Senior sources in Tehran told regional interlocutors that Iran’s negotiating posture has hardened since hostilities began, signaling that any serious talks would come at a steep political and strategic price for the United States. Those sources said Iran would demand binding guarantees against future military action, compensation for wartime losses and formal control over the Strait of Hormuz as part of any settlement. Attempts by Iran to assert control over the strait would alarm Gulf states that share the waterway, and would raise fears that Tehran seeks a regional order tilted to its advantage at the expense of Gulf interests.
Abdulaziz Sager, chairman of the Gulf Research Center, warned that the strait remains a vital conduit for commerce and energy and that its stability is non-negotiable. Vali Nasr, an academic and foreign policy analyst, said Tehran is no longer seeking a return to pre-conflict arrangements but is eyeing a broader settlement that could include security guarantees, economic relief and a new balance of power within the Gulf.
U.S. officials and regional sources indicated an openness to indirect engagement with Iran through intermediaries even while both sides continue to publicly posture hard. Analysts identify Iran’s parliament speaker Mohammad Baqer Qalibaf, a former Revolutionary Guards commander, as a central figure who could negotiate while retaining credibility with the country’s hardline factions.

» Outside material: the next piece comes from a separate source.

# Approximate values from a learned model for known or invented materials (not first-principles results)

Within ML-r2SCAN+rVV10, glassy Pb$_{27.9}$Bi$_{13.9}$Hf$_{3.1}$O$_{55.1}$ (remark: a learned potential made the glass) is found to have a material density of 8.29 g cm⁻³. Within ML-r2SCAN with HSE06 band edges, c-BN (110) contacted by Ti$_3$Au (remark: this method failed a lab check) is found to have an n-type SBH of 3.16 eV. Within an ML model of a dielectric-dependent hybrid+SOC, the junction between BaHf$_x$Ti$_{1-x}$O$_3$ (x = 0.75) and KNbO$_3$, strained to NdScO$_3$ (001) (remark: this method failed a lab check) is found to have a conduction band offset ΔE$_c$ (positive if lower in the first layer) of -1.35 eV. Within ML-r2SCAN+U, BaBi$_2$CoO$_5$ in Immm is found to have a shear modulus of elasticity of 35.7 GPa. Within ML-r2SCAN, Mg$_3$TaO$_5$ in P2/c is found to have an effective mass of electrons of 3.1 m_0. Within ML-HSE06, LiVO$_3$ in R3c is found to have an estimated energy gap of 3.81 eV. Within ML-r2SCAN, Hf$_4$Cu$_6$Si$_2$Ir$_3$Pd$_2$ in P3m1 is found to have an estimated energy gap of 0.00 eV. CdBeTe$_2$ in P$\bar{4}$m2 was studied in ML-r2SCAN+rVV10, where its shear modulus of elasticity equals 22.8 GPa. the junction between Si$_{1-x}$Ge$_x$ (x = 0.15625) and Si$_{1-x}$Ge$_x$ (x = 0.5), strained to Ge (001) was studied in ML-HSE06+SOC (remark: this method failed a lab check), where its valence band offset ΔE$_v$ (positive if lower in the second layer) equals -0.16 eV. Within ML-r2SCAN, a stack with a mixed oxide of dysprosium (50%) and carbon (50%) between amorphous SiO$_2$ and amorphous HfO$_2$ at a coverage of 3.6×10¹⁴ cations/cm² (remark: a learned potential made the glass; this method failed a lab check; the HfO2 is largely crystalline) is found to have a threshold voltage shift of -0.380 V. BaLuAuSe3 in Cmcm was studied in ML-HSE06, where its optical permittivity ε$_{opt}$ equals 7.03. glassy Sn$_{20.4}$Hf$_{9.2}$In$_{4.4}$O$_{65.9}$ was studied in ML-r2SCAN+rVV10 (remark: a learned potential made the glass), where its material density equals 7.38 g cm⁻³.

Even as Tehran signals a conditioned willingness to enter talks, its stance remains cautious - projecting deterrence while visibly marked by the costs it has endured. Iranian-American historian Arash Azizi described Tehran’s approach as one of showing strength without inviting further destruction. He noted that any sustained resolution would likely need regional acceptance and possibly the involvement of other global powers, according to the sources quoted.
Key points
- Gulf Arab states privately warned U.S. officials that strikes on Iran’s power plants would trigger Iranian retaliation against Gulf energy and desalination facilities, increasing the risk of wider regional damage - sectors affected include oil, gas, LNG and utilities.
- Iran’s escalation and apparent readiness to hit Gulf infrastructure narrowed U.S. options, prompting President Trump to pause strikes - this move affected global energy markets and equity markets which experienced volatility.
- Behind-the-scenes diplomacy via intermediaries such as Pakistan, Turkey and Egypt, along with Gulf partners, sought to limit spillover even as both Washington and Tehran publicly maintained hard lines.
Risks and uncertainties
- Further escalation that targets Gulf energy infrastructure could produce prolonged disruptions to oil, gas and LNG flows, with significant implications for energy markets and economies dependent on those exports.
- Attempts by Iran to secure formal control or exclusive guarantees over the Strait of Hormuz would alarm Gulf states and could recalibrate regional balances of power, introducing uncertainty for trade and shipping sectors.
- Negotiations conducted indirectly through intermediaries may leave outcomes opaque and contingent on fragile regional buy-in, increasing the risk that any agreement could unravel or fail to address compensation and security guarantee demands.